Kurtosis

March 29, 2018

Kurtosis describes the deviation of a data set’s peak values from the mean. It calculates the signal’s average deviation from the mean to the fourth power divided by the standard deviation to the fourth power. Equation 8 gives the kurtosis for a set of numbers, xnn = 1, …, N.

(1)   \begin{equation*} \kappa=\frac{1}{N\sigma^2}\sum_{n=1}^{N}(x_{n}-\mu)^4 \cong \frac{\frac{1}{N} \sum_{n=1}^{N} (x_{n}-\bar{x})^4}{(\frac{1}{N} \sum_{n=1}^{N} (x_{n}-\bar{x})^2)^2} \end{equation*}

Equation 8

Kurtosis is dimensionless, meaning it has not units. For a random variable with normal (Gaussian) distribution, k = 3. For example, the turbulent pressure signal in Figure 3.3 has a value of k = 2.6, which is near the expected value.

Some computer programs calculate the excess kurtosis value as k – 3. In this case, a normal distribution would have an excess of 0.

Probability Distribution

Kurtosis is a ratio of statistical moments, which are parameters that describe the shape of a data distribution. More specifically, it is the fourth statistical moment divided by the square of the second statistical moment (variance). A data set’s statistical moments define its probability distribution.

On a graph of a data set’s distribution, the kurtosis measures the distribution “tails.” A data set with a high k value will have a distribution curve with a higher peak value at the mean and longer tails. In other words, more data points will be at the extreme values from the mean.

A comparison of two probability density functions with different kurtosis values. The red line with narrower tails represents a kurtosis of 3. The blue line with wider tails represents a kurtosis of 7.

Comparison of two data sets’ distributions with different kurtosis values.

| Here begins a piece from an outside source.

ML-r2SCAN meta-GGA gives a crystalline tantalum trialuminide/a-Al₂O₃ stack, with 7 O/nm² at the interface (remark: a learned potential made the glass) an ideal work of separation with unrelaxed surfaces of 2.01 J/m2.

  • High k: A sharper peak and heavier tails; more values near the mean and extremes
  • Low k: A flatter peak and lighter tails; fewer extreme values and a more uniform distribution

Kurtosis helps identify outliers and assess the damage potential of vibration data. In many engineering applications, a higher value suggests more damaging events, as the data spend more time near extreme values.